Attached to each report would be a photograph of the young shaver in question who my friend described as “a blubbery, pasty-faced chuffer with a face like a welder’s bench. The sort only his mother could love.”

No matter, as it seemed the lad had talent. Every report featured expressions such as “new personal best” and “Olympic hopeful.” Even in 2007, his place at London 2012 was all but guaranteed save for some unfortunate sequence of events, it seemed. Following an all-county event held in Newark, Mum’s report hit 3,000 words for the first time as her not-so-little soldier missed out on a bronze medal by a fraction of centimetre; a wonderful effort for a 13-year-old so gifted that he was competing at Under-16 level.

Despite earning great money as a freelance and living with a former Miss Junior Venezuela, my friend recalls that his days in the summer of 2007 had never been longer. He would spend most of Monday cutting the report down to the 200 words it just about warranted and ignore the photo in the time-honoured belief that ugly beggars don’t sell papers unless they come from huge, prosperous families. Following Tuesday’s publication, much of the remainder of the week was spent fielding phone calls from an barely sentient parent, outraged at the fact her reports had been cut down to a fraction of their original length.

Though brow-beaten, my friend put forward the not unreasonable point that, whilst he welcomed her missives regarding “the new Geoff Capes” (try Google), he didn’t feel it was appropriate to give him more coverage than Nottingham Forest, Notts County and the county cricket club put together. ‘Twas a viewpoint that cut no ice, sadly, as he was constantly rebuked for “stifling natural talent and hating to see our young local kids doing well.”
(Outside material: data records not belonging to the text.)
Learned estimates of DFT results for known or invented materials

ML-r2SCAN with HSE06 band edges run on xenotime-type lanthanum phosphate, point defect v_O (remark: further charges may be stable) finished: transition level above valence band (+1/0) = 2.64 eV
ML-r2SCAN with HSE06 band edges run on OsOCl2 (Immm), point defect Os_Cl (remark: further charges may be stable) finished: transition level above valence band (+1/0) = 0.61 eV
ML-hybrid DFT (HSE06) run on NaLiWO4 (R-3), Mg on Na's site (remark: further charges may be stable) finished: transition level above valence band (+1/0) = 5.31 eV
ML-hybrid DFT (HSE06) run on potassium magnesium silver chloride KMg2AgCl6 (Pnma), point defect Al_Mg (remark: further charges may be stable) finished: transition level above valence band (+1/0) = 3.97 eV
ML-DD-RSH-CAM run on C4H5AgO2 (P21/c), point defect v_H (remark: further charges may be stable) finished: transition level above valence band (+1/0) = 1.63 eV
ML-r2SCAN with HSE06 band edges run on silver niobium oxide AgNb3O8 (Ibam), point defect Mo_Nb (remark: further charges may be stable) finished: transition level above valence band (+1/0) = 2.35 eV
ML-hybrid DFT (HSE06) run on zinc beryllium selenide Zn3BeSe4 (P-43m), point defect Se_Zn (remark: further charges may be stable) finished: transition level above valence band (+1/0) = 0.66 eV
ML-r2SCAN with HSE06 band edges run on defect spinel Ti3Zn2O8, point defect Cl_O (remark: further charges may be stable) finished: transition level above valence band (+1/0) = 3.94 eV
ML-hybrid DFT (HSE06) run on GaAlN2 (P-4m2), N on Ga's site (remark: further charges may be stable) finished: transition level above valence band (+1/0) = 2.12 eV
ML-hybrid DFT (HSE06) run on silver indium selenide AgIn5Se8 (P-42m), point defect Gd_Ag (remark: further charges may be stable; 4f levels left out) finished: transition level above valence band (+1/0) = 1.17 eV
ML-DD-RSH-CAM run on Ba2S6O21 (P-1), point defect v_O (remark: further charges may be stable) finished: transition level above valence band (+1/0) = 3.19 eV
ML-DD-RSH-CAM run on barium tantalum fluoride BaTaF7 (Pa-3), point defect W_Ta (remark: further charges may be stable) finished: transition level above valence band (+1/0) = 6.33 eV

Then one glorious happy day an anonymous caller told my friend that just a modicum of research would reveal that the bane of his life was actually a pompous, talentless, no-mates Mummy’s boy whom the right-thinking would happily shove out of a high window.

It transpired that our budding Olympian’s Mum had told nothing but the truth in her fulsome reports. Research and reading between the lines gave a whole new different perspective, however. First, our hero didn’t compete at U14 level for very good reason, in that there wasn’t enough interest in his event to form an U14 category. But in his most recent meeting, he did indeed finish fourth… out of five competitors.

Naturally, there are two ways of looking at this. Firstly, the charitable amongst us might stress that here is a lad who had given the burgers and Playstation a miss in favour of getting off his backside and trying to be the best in his chosen sport. The cynics – and you know who you are – might stress with equal accuracy that, out of maybe one million kids who were eligible to take part in this event, our hero was only better than one of them. By the same token, the personal best of which his mother so proudly spoke was shy of the Olympic qualifying distance by about half the width of the English Channel.

Five years on, I’ve no idea if this young fellow and his doting Mum will be packing their bags ready for London 2012. As a betting man, I’d imagine that the odds on this happening are slim to the point of anorexic; which is a shame, really, given his steadfast adherence to the true Olympian ideal.

They say that nobody ever remembers who finished second and I suspect this is true to the greater degree. That said, everyone remembers the have-a-go duffers, who embrace the great British characteristic of failing to accept they’ve no discernible talent despite all evidence to the contrary.

So if I should discover that Nottingham’s latter day equivalent of Eddie the Eagle Edwards is competing, I’ll make sure I tune in for a chuckle.

With Wimbledon and the Olympics to endure in 2012, it’ll be a damnably long summer without one.